I did the tai chi form twice today; it was definitely better the second time, and at the right speed. But I’m wondering why I can’t achieve the “second time speed” on the first go-around. Something to meditate upon, I guess.
I also have a tendency to talk about the spins, and how badly I do at them, which was still true today. But I’m tired of talking about how badly they go, so I’m going to talk about a different maneuver today: Grab the Needle at the Sea Floor. I’m “block-quoting” these instructions, although I’m writing them myself.
In this movement, one has just completed a block with the left hand and a punch with the right hand. The left hand is open and turned palm out, and is at shoulder hight, and is pressed outwards and forward of the body. The right hand is punching six inches to a foot below that. Weight is balanced roughly equally between left and right feet. There is a bend in the left leg, and the right leg is straight.

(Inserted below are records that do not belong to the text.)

Simulation summary

Formula, Space group, Case, experiment, Method, Remark, Surface energy σ [J/m2]
wolframite-type magnesium tungstate, -, "(010) surface, 11.5 Å slab", -, PBEsol, doubtful: it includes the strain energy of another functional's geometry, 0.65
B2 AlPd, Pm-3m, "(110) surface, 6.5 Å slab", -, PBE, doubtful: it includes the strain energy of another functional's geometry, 1.16
ZrTi3O8, Cmmm, "(010) surface, 10.0 Å slab", -, r2SCAN+rVV10, -, 1.19
alpha-cristobalite silica, -, "(100) surface, 5.0 Å slab", "SiO2 (amorphous): mean surface energy = 0.259 J/m² (296 K, surface enthalpy, dried precipitated silica gel, heat of solution calorimetry)", BKS (force field), -, 1.91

DFT results

Formula	Symmetry	Case	Theory	Volume [Å³ per atom]	measured
Al$_{2}$O$_{5}$Sn	P$\bar{1}$	-0.8% isotropic strain within the (001) plane	SevenNet-l3i5 (machine-learned potential)	10.8	-
cassiterite (O$_{2}$Sn)	-	-	PET-MAD-S 1.6 (machine-learned potential)	12.1	volume = 11.92 Å³/atom (diffraction)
KCu2O4 (Cmmm) by r2SCAN -> site magnetic moment (max.) 0.16 μB, net magnetization 0.11 T, unsigned degree of spin polarisation at EF 100 %, magnetic energy difference ΔE = E_other − EFM (lowest-energy other order) 31.5 meV per magnetic atom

[HSE06 on r2SCAN+rVV10 geometries] Ca3Ti2O7 (Ruddlesden-Popper), at equilibrium lattice parameters (remark: not checked against measurements): energy relative to 2 perovskite CaTiO3 + 1 rock-salt CaO = 52.3 meV per formula unit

Calculated properties

Calculations on orthorhombic Fe3CoNi8 (Pmmm, No. 47) (-3.6% biaxial (001) strain at constant perpendicular cell length) with MACE-MPA-0 (machine-learned potential) yield a strain energy of 47.45 meV/atom and an avg. in-plane stress (+ = tension) of -21.23 GPa.

With PBEsol, we obtain for tetragonal Rb2CaH4 (I4/mmm, No. 139) a lowest zone-center optical phonon frequency (negative if imaginary) of 58.67 1/cm.

With PW91, we obtain for trigonal ZrTaC2 (P-3m1, No. 164) (remark: doubtful: it includes the strain energy of another functional's geometry) a ΔEf of -0.81 eV atom⁻¹.

Calculations on orthorhombic BiSbTe3 (Pmc2_1, No. 26) ((001) biaxial strain, ε = -0.8%) with PBE+D3(BJ) yield a volume of 32.3 Å³/atom.

With PBEsol, we obtain for orthorhombic GeHf2O6 (C222, No. 21) (1 GPa) a CBM effective mass of 0.62 m_e.

Calculations on marcasite ferrous disulfide with PBE yield a CBM effective mass of 1.48 m_e.

Calculations on tetragonal ordered Sc0.5Al0.5N (P4/mmm, No. 123) (+2% biaxial (001) strain at constant perpendicular cell length) with PBE (remark: doubtful) yield an average high-frequency dielectric constant of 9.033.

With PBE, we obtain for tetragonal Nb5Ge3 (+2% biaxial (001) strain at constant perpendicular cell length) a density of states within about 0.4 eV of the Fermi energy of 0.474 states/eV per atom, a strain energy of 17.34 meV/atom and an avg. in-plane stress (+ = tension) of 7.903 GPa.

Calculations on orthorhombic GaAl2As3 (Imm2, No. 44) with PET-MAD-S 1.6 (machine-learned potential) yield a volume of 22.9 Å³/atom.

Calculations on rhombohedral Hf3Nb2N5 (R-3m, No. 166) (3 GPa) with MACE-MPA-0 (machine-learned potential) yield a volume of 11.3 Å³/atom.

Calculations on tetragonal Al3As2Sb (I-4m2, No. 119) with PBEsol yield a theoretical energy gap of 1.10 eV.

Calculations on monoclinic La8Ni2V2O17 (C2, No. 5) with r²SCAN yield a total magnetic moment per atom of 0.28 μ_B/atom.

As Grab the Needle starts, the left leg loses the weight, and 90% and then 100% of weight distribution goes to the right leg as it straightens. The left leg is withdrawn from the floor, and rests lightly toes down beside the right leg.
The left arm swings down in a larger clockwise circle, passing by the right hand and arm the first time, before swinging around again. The second time around, the left hand comes to rest on the right wrist of the practitioner.
The practitioner sinks down on the ankle, knee and hip of the right leg, maintaining a relatively vertical upper-body posture. The right foot remains flat on the floor. The bend, or squat, is taken all the way to the floor, so that the fingers of the right hand could in fact remove a needle from the floor.
Then, the right leg is unbent or straightened, until the practitioner is able to stand vertically, and make the left-side step that opens this part of the form into spread hands like fan.
I have had a lot of trouble doing this. However, I’m pleased to say that I’ve finally achieved something like the ideal of this movement, and I’ve been able to do so again and again over a long period of time. The common difficulties I encountered were:
- The right foot not on the floor (heel popping up and only ball of foot and toes holding contact)
- balance wobbles, left to right
- balance wobbles, front to back
- Not being able to squat all the way to the floor
- Not being able to get up again from the squat
- The rise being too quick
I think that I’ve found a way to put all of these particular kinds of challenge behind me, and I’m ready to move on to other particular challenges in refining the form. But I think that I’ve stumbled onto a new format for some entries, too, which is nice: an analysis and description of each movement, the particular problems associated with each, and how to fix them.
You may have noticed that I didn’t explain HOW I fixed my approach to Grab the Needle on the Sea Floor, though. Notice the title at the top of this entry? That’s right. Two years of daily practice will fix these problems, if you’re paying attention. So far, I’ve not found another way to do it. If one comes to mind I’ll let you know.